RATS, RITZ, and POLITICS

 

  Just when you think this campaign can’t get any sillier, it does.

 

   The latest fooforaw has occurred over a George Bush ad that supposedly contains “subliminal messages.” The ad features  a female announcer who sounds like she has the world’s worst case of PMS talking trash about Al Gore’s prescription drug plan for the elderly.  “Under Clinton Gore, drug prices have skyrocketed,” the ad intones. (Somebody needs to get over to the Republican National Committee and let tem know that Gore’s first name is Al or Albert, not Clinton). But then the real  grim news appears: “The Gore plan will let Washington bureaucrats interfere with what the doctors prescribe.”  As opposed to the insurance company bureaucrats who do the interfering now, I suppose.

 

  The flap, however, is  not about the issue at hand, namely prescription drug coverage for the elderly.

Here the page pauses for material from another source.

First-principles data

At the r2SCAN ΔSCF on r2SCAN+rVV10 geometries level, θ-TaN(0001), with a full layer of NH in the places of the next N (remark: its lab check passed, but had no case like this; an idealized termination; its calibration, in a metal, may not carry over) shows a core-level Ta 4f7/2 binding energy (interior line, in the bulk, from the Fermi level, calibrated to one measured line) of 23.52 eV.
According to PBEsol ΔSCF on r2SCAN+rVV10 geometries, a Ta atom (bonded to 5 Cl, and to O of the surface) of intact adsorbed TaCl5 on amorphous SiO$_{2}$ surface at a coverage of 4.1 Si-CH$_{3}$ groups per nm² (adsorption density 0.69 nm⁻²) (remark: its lab check passed, but had no case like this; one small patch, and a learned potential made the glass; its calibration, in a metal, may not carry over; less sure for a transition metal in a compound) has a core-level Ta 4f7/2 binding energy (from the vacuum level of the adsorbate-free surface, calibrated to one measured line) of 31.78 eV.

That would actually make some sense. What’s raised the lunacy level  is the claim that the ad contains a “subliminal message”. Supposedly, right before the word “bureaucrats” appears on the screen, you see a brief flash in the form of the word “RATS”. 

 

   For those of you who don’t know, “subliminal advertising” was a big scare a few years ago incited by people who claimed that the evil wizards of Madison Avenue were using sophisticated mind-control techniques to influence  American consumers. The technique supposedly involved flashing messages across the screen--such as “buy this”--at a speed  quicker than the conscious mind can comprehend. The subconscious mind, however, apparently being quicker on the draw than the boring old conscious, picks up the messages and compels the viewer, zombie-like, to get up, go out, and buy the product. It was a theory that fed perfectly into the paranoia of the sixties and seventies, a theory  which reached its peak of hysteria in the work of a crackpot named Wilson Bryan Key, whose 1973 book “Subliminal Seduction” claimed that there were hidden sexual messages embedded everywhere. And I do mean everywhere, even engraved  on the lowly Ritz cracker. The idea, I suppose, being that being subconsciously reminded of sex while  looking at a Ritz  makes the cracker more appealing.

 

   I have to confess, when I first read Key’s books in college, I was mightily impressed. I spent an hour staring at a Ritz cracker to see if I could see SEX written in it.  (This is the sort of the thing you have time to do when you’re in college. It also explains why I didn’t date much.)  Sad to say, I got no sexual charge out of it at all. Same thing with Oreos. I did get a powerful erotic feeling one time out of a bag of  Chips Ahoys, but I’m pretty sure that was a fluke brought on by a severe case of the munchies. 

 

   Despite the utter lack of evidence that subliminal advertising even works, however, the Democrats, always happy for a chance to distract the easily distractible Bush,  were quick to seize on the issue, pronouncing it a “dirty trick”.   Dubbya, of course, denies that there’s any subliminal message, or as he pronounces it, “subliminable.” 

 

     I decided to find out for myself. With the same spirit of experimentation  (not to mention shameless goofing off) that I showed in college, I downloaded the ad from CNN’s website and looked at it, frame by frame, over and over. And you know what? I felt an overpowering urge to get up and go eat Ritz crackers.

 

   When I got back from the kitchen,  I did indeed find that, just as the word “bureaucrat” seems to fall onto the screen, the word “rat” is the first thing that pops in. But so what? Are we supposed to associate the word “rats” with government bureaucrats? I hate to tell you,  but that horse left the barn a while ago.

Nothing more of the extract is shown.